* WORK INSTRUCTION *
Filter the listing below, keeping every line that holds "analysis".

* EXTRACTED DATA *

###

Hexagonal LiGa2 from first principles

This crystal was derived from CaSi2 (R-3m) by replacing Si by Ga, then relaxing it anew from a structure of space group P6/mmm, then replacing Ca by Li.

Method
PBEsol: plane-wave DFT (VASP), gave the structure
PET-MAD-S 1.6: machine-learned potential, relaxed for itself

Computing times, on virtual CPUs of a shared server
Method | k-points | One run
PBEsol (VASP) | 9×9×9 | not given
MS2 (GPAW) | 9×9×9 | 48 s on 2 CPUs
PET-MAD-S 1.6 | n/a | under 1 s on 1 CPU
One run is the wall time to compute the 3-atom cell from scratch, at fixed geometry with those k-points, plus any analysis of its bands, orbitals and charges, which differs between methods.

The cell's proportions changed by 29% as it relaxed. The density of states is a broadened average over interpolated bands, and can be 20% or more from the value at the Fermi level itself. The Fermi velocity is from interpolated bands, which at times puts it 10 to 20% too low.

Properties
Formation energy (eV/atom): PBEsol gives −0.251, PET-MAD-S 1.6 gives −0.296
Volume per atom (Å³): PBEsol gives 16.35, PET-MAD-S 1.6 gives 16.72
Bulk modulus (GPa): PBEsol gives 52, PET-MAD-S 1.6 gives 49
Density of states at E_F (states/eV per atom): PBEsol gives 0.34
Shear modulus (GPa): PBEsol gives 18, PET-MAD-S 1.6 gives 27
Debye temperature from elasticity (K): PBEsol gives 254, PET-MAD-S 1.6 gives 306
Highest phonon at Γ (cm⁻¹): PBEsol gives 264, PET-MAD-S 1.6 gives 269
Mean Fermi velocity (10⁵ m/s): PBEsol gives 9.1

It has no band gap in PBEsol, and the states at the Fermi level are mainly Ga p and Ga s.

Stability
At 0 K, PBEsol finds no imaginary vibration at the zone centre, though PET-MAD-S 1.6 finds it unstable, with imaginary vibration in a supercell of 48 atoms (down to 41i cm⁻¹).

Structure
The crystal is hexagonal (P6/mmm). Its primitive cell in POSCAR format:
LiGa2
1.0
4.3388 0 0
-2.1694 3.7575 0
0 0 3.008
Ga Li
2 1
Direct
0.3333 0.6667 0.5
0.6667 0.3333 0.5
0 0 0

###

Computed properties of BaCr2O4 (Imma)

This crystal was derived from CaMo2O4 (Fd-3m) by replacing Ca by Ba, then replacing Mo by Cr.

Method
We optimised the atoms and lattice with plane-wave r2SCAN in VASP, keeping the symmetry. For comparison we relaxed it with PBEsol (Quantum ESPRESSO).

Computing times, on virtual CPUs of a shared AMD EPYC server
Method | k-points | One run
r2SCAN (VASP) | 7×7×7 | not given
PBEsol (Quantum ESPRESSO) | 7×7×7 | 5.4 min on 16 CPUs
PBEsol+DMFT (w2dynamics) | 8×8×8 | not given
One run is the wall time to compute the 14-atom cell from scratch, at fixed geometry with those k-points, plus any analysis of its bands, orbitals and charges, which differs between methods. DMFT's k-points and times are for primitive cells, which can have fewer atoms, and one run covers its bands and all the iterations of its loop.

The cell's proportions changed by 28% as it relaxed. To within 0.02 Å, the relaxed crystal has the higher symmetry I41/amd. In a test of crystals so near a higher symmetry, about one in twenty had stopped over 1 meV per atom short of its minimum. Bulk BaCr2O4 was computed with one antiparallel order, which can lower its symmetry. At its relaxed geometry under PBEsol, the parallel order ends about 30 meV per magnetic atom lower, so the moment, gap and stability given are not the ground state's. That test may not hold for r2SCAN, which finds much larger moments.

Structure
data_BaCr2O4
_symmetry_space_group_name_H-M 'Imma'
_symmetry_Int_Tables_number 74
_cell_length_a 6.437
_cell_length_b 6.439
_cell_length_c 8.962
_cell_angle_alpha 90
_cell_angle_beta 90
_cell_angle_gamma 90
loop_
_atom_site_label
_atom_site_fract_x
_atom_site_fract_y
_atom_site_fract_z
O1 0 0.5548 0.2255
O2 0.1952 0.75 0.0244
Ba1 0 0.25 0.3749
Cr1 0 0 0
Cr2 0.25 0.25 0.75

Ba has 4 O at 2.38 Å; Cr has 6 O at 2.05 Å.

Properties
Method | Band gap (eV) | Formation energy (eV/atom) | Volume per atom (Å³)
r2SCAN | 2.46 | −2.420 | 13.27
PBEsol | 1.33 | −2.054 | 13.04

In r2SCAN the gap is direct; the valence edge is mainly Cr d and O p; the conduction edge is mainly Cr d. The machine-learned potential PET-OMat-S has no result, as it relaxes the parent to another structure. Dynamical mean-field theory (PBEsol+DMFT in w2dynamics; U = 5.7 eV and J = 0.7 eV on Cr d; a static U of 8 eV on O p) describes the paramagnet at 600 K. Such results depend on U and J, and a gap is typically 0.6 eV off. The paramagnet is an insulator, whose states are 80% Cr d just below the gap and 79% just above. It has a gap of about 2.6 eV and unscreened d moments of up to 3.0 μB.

###

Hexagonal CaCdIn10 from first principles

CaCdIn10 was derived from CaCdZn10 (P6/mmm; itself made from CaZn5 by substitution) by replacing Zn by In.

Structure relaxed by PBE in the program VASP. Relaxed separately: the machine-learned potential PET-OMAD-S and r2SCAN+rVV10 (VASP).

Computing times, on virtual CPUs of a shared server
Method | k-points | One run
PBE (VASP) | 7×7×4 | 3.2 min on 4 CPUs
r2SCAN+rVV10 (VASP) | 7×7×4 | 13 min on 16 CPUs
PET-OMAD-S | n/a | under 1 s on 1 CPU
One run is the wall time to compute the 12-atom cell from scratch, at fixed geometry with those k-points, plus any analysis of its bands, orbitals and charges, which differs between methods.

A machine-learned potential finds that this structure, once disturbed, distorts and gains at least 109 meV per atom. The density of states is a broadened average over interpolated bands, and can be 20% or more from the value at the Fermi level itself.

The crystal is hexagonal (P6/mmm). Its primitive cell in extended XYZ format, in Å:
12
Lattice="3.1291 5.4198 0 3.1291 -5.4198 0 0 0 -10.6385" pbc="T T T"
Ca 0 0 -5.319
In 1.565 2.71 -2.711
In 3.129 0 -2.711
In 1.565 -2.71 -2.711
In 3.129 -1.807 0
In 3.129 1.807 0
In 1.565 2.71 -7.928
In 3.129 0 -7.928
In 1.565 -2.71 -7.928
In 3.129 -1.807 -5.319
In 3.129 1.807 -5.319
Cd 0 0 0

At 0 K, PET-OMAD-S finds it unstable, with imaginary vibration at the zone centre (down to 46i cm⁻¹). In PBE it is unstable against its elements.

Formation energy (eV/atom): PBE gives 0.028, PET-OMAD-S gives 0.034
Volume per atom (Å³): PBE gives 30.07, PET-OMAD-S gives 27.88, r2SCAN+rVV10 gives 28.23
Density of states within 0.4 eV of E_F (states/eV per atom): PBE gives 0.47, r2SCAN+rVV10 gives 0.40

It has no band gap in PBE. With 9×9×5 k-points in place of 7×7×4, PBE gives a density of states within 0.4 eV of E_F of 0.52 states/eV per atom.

###

* ANSWER BOX *
One run is the wall time to compute the 3-atom cell from scratch, at fixed geometry with those k-points, plus any analysis of its bands, orbitals and charges, which differs between methods.
One run is the wall time to compute the 14-atom cell from scratch, at fixed geometry with those k-points, plus any analysis of its bands, orbitals and charges, which differs between methods. DMFT's k-points and times are for primitive cells, which can have fewer atoms, and one run covers its bands and all the iterations of its loop.
One run is the wall time to compute the 12-atom cell from scratch, at fixed geometry with those k-points, plus any analysis of its bands, orbitals and charges, which differs between methods.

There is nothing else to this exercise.